# PROBLEM DESCRIPTION
Using the blog post on the roots of behavioral economics, answer the following in brief.
(a) Which two authors are credited with the book "Nudge: Improving Decisions about Health, Wealth and Happiness"?
(b) What name does the post give to the "special experience" that the shortcut depends on?
(c) Who is said to have developed many strategies for parents?

# EXCERPTED TEXT
*** Begin section ***
Saturday, January 6, 2018

On the roots of the behavioral economics.


Fact: people “don’t always make rational decisions in their best interests.
Question, “Why do they do that?” is explained in the book “Nudge: Improving Decisions about Health, Wealth and Happiness”, by Richard Thaler and Cass Sunstein.
The book is a strong source of very good insights, ideas and strategies. But it is rather large.
However, there is a shortcut helping to see the general idea behind the behavioral rules in economics.
This shortcut, though, has one limit; not everyone can use it, but only people with a special experience.
That special experience is called “parenting”, and those people are called “parents”!
Parents know very well how difficult it is to manipulate a child into doing something he or she does not want to do.
Parents know very well how often a child tries to do something which might do him or her some harm, even when the child “know” so, and how difficult is to make to agree the child to stop.
Child psychologists have developed many strategies for parents helping them to “trick” a child into making the right session (of course, from the parents’ point of view; but leaving the force to the last resource).
*** End section ***
# SOURCE INFORMATION
*** Begin section ***
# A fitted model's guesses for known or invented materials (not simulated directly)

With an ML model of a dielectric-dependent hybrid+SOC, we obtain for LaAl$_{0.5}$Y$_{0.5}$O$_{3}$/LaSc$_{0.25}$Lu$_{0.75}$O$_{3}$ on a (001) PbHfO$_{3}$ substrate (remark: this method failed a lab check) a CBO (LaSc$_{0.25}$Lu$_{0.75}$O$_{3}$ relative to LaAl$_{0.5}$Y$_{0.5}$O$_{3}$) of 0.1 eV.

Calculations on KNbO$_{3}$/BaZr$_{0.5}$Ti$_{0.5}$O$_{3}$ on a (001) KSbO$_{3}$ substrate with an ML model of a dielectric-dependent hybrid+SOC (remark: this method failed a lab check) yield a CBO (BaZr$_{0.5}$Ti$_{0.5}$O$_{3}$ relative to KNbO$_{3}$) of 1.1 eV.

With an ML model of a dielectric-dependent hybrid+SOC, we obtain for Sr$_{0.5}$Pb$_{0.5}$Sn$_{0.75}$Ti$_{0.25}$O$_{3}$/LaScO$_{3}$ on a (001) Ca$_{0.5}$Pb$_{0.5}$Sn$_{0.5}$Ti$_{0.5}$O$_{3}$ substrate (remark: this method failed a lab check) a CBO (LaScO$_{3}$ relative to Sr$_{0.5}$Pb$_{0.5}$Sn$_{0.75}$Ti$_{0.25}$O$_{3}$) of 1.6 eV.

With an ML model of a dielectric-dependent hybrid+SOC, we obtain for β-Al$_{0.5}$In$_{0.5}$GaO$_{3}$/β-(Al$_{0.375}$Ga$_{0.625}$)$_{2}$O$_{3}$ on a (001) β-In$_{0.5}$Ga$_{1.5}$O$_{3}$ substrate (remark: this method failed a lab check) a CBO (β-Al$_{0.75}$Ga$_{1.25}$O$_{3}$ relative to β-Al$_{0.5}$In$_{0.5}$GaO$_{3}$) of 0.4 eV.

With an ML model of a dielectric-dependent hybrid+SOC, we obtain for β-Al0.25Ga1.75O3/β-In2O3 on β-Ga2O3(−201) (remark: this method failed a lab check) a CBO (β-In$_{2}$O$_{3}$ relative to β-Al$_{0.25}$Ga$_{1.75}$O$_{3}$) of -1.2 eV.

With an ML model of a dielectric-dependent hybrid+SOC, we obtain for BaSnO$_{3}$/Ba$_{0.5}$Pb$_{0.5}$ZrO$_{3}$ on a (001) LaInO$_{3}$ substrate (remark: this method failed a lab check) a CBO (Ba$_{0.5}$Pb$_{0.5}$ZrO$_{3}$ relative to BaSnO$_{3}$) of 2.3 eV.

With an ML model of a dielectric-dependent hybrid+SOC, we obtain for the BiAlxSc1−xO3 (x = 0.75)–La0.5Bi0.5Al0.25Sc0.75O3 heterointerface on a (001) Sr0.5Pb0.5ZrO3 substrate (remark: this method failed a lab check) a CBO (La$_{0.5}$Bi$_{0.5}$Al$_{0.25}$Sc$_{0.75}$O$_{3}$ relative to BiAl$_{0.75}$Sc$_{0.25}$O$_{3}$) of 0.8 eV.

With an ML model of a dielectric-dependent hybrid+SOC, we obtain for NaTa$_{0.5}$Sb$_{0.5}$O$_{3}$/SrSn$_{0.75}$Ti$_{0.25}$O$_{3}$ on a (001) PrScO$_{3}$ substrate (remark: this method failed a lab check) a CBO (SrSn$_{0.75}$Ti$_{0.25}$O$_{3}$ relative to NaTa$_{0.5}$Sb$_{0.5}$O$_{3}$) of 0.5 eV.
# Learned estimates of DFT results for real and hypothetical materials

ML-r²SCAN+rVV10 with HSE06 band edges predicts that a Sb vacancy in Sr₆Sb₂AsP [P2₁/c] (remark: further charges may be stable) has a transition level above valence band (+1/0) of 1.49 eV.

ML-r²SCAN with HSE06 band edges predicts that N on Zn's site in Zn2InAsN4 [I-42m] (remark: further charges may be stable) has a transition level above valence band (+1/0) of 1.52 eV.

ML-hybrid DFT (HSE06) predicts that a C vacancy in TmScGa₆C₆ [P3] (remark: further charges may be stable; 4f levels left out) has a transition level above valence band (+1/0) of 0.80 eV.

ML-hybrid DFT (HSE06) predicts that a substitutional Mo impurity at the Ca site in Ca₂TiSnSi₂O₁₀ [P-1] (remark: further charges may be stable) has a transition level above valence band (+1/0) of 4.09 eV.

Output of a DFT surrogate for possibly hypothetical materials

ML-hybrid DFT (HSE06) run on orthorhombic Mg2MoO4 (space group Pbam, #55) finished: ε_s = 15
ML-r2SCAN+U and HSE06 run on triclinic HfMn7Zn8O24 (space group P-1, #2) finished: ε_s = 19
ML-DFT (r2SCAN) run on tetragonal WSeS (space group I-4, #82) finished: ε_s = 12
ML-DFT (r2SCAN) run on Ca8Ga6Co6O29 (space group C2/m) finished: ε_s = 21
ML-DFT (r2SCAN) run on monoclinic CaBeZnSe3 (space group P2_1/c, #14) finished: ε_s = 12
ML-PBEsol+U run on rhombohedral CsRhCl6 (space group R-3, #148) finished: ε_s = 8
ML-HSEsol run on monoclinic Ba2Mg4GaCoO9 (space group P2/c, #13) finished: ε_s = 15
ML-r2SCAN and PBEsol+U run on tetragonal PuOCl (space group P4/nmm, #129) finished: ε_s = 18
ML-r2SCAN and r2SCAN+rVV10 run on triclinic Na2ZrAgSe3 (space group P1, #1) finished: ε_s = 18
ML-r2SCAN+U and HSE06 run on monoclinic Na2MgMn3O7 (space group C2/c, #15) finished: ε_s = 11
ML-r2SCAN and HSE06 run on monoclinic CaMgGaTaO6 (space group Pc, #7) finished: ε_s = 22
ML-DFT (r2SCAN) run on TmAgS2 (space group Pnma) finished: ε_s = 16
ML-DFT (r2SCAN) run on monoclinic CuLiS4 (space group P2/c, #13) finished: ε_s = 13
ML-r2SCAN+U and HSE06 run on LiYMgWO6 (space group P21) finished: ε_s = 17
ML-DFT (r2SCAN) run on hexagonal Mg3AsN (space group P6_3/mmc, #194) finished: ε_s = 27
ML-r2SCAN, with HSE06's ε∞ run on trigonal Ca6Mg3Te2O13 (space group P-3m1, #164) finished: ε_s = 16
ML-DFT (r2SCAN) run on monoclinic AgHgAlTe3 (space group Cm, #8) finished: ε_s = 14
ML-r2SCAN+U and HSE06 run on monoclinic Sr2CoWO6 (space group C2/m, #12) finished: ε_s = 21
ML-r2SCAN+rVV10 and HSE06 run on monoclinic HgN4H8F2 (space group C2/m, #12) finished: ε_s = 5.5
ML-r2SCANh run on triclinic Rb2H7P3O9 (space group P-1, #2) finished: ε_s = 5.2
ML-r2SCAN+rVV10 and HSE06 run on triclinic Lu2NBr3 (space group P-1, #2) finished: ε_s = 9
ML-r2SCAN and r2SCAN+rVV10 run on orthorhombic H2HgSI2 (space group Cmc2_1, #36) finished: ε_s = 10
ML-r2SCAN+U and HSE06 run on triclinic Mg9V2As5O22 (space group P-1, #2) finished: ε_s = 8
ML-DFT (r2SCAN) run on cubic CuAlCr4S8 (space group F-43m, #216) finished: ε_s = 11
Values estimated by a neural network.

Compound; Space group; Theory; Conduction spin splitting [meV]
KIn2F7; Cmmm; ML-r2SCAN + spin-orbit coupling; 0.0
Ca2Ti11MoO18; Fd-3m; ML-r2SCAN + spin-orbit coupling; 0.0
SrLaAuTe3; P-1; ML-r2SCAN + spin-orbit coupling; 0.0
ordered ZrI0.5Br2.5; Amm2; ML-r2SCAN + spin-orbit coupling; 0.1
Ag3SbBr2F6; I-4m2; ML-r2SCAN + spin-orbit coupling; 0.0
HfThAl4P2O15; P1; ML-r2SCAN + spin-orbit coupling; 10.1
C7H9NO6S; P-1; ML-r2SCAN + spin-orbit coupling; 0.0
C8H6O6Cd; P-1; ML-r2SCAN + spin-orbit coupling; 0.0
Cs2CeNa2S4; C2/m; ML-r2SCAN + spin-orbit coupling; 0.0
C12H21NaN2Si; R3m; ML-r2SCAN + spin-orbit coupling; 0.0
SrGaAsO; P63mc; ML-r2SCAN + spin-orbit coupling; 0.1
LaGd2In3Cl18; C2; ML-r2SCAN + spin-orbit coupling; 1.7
*** End section ***
# SOLUTION
(a) Richard Thaler and Cass Sunstein
(b) "parenting"
(c) Child psychologists